I live such a convoluted, complicated and contorted life. I mean, sleeping all day Sunday certainly counts as complicated, anyway. I did talk to both Jim and Sherry yesterday. I suppose that counts for something…oh, and I went for a long walk. Did four laps of the park. That means I got almost four miles in. I did that during the heat of the day: 85 degrees at 84% humidity. Got home and I was soaking in sweat. Took almost half an hour to cool off.

Last night, as you may read in the post below, was another dead verbiage time. Just couldn’t get into the word thing. I’m getting to a point where I have some concern – not worry, just concern – over my lack of words, but then I remind myself that I’m still going through some immense changes and I shouldn’t be so hard on myself. The words will come back, the book covers will get done, I’ll be into the whole writing thing again, just relax and let it flow.

This present ebb may be in direct response to the trauma of August. So I’m not beating myself up about it. That, alone, may be another form of growth – not tearing myself a new asshole every time I think about not writing. That’s because I KNOW I’ll write again, I KNOW I’ll be back in the saddle soon, and I’ll crank out another story without much angst.

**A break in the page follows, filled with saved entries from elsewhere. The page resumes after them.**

According to DFT-r2SCAN, AcTlRb2F8 (P2/m) has a nearest neighbours (Tl–F) of 2.15 Å, a nearest neighbours (Ac–F) of 2.47 Å and a nearest neighbours (Rb–F) of 2.77 Å.
At the DFT-r2SCAN level, Zn2RuSc8 (C2/m) shows a quadrupole coupling size (Zn) of 11.6 MHz and a highest NQR line (Zn) of 3.38 MHz.
According to DFT-r2SCAN, Sb2OSe2 (Cmc2_1) has an electron mass (along c) of 0.26 m_e, an electron mass (along a) of 0.27 m_e and an electron mass (along b) of 0.33 m_e.
According to DFT-r2SCAN, W2CuSrO8 (P-1) has an electron mass (at 11° from b) of 3.1 m_e and an electron mass (at 11° from a) of 9.1 m_e.
At the r2SCAN+rVV10 level, LuAgRb2Cl6 (Fm-3m) shows an electron density of states mass of 0.36 m_e, an effective density of conduction states at 300 K of 5.5e+18 per cm³, a distance to the next conduction band of 0.66 eV, a hole mass of 1.1 m_e, a hole density of states mass of 8.8 m_e and an effective density of valence states at 300 K of 6.6e+20 per cm³.
According to r2SCAN+rVV10, K3SbS4 (Cmc2_1) has a field gradient Vzz (Sb) of 1.16 ×10²¹ V/m², a field gradient's asymmetry (Sb) of 0.90, a quadrupole coupling size (Sb) of 15.2 MHz and a highest NQR line (Sb) of 4.09 MHz.
At the DFT-r2SCAN level, Ca2PdZn4Ga3 (P-4m2) shows a permittivity at 633 nm (ε1) of -7.4 and a permittivity at 633 nm (ε2) of 15.
At the r2SCAN with spin–orbit coupling level, Pt3Na4O8 (R-3m) shows a valence spin splitting of 0.00 meV, a valence spin splitting coefficient α of 0.00 eV Å, a conduction spin splitting of 0.00 meV and a conduction spin splitting coefficient α of 0.00 eV Å.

…and I’m back with more Coffee.

Now I realize I can’t live on Coffee alone – I must have peanut butter. No, really, I can’t stay on coffee all year long. I have to break for tea ever so often. I did that during the heat of August – although not all that much, I just didn’t drink anything caffeinated during much of that period. Then I went to tea, hot in the morning, iced in the afternoon. That seemed to get me through the dog days. And they were definitely dog days. Crazy time. Sure am glad I’m through with them.

Okay, enough. I’ve milked the word cow as dry as I can this morning, and need to go slurp this second cup of java, then relax with a book or some music. It’s already 5 a.m., I’ve been at this since 4. That alone is a major accomplishment, for me to write for an hour. Well, and go get coffee.

The kitten is still biting my hand, with more power and sharper claws. It’s no longer just the playing it used to be, now she’s practicing for major fights. The back of my left hand looks like I stuck it in a Cuisinart. Or tried to stop a shotgun blast. It hurt like hell when I first got the wounds. I’m now trying to smack her in the nose when she starts biting. So far I’m doing pretty good. Last night, however, she nailed me pretty good on the right hand, so I picked her up and popped her a good one on the snout. She stood there, miffed, then stalked off in a fit of pique.

Later when I got up for a glass of water, she was curled on the floor under my desk chair, withholding herself from my bedside. I figured that was good, at least she knew I was pissed about her biting me.

Yet it wasn’t long before her tiny pecan-sized brain dismissed the snout-smack and she was back on the bed beside me. Although I do have to admit, she wasn’t biting or even playing like she was gonna bite. So we spent the rest of the night sleeping, peacefully.

I’m out of coffee, I’m out of words, I’m not gonna sit here and stare at the blank pages of the rest of this document.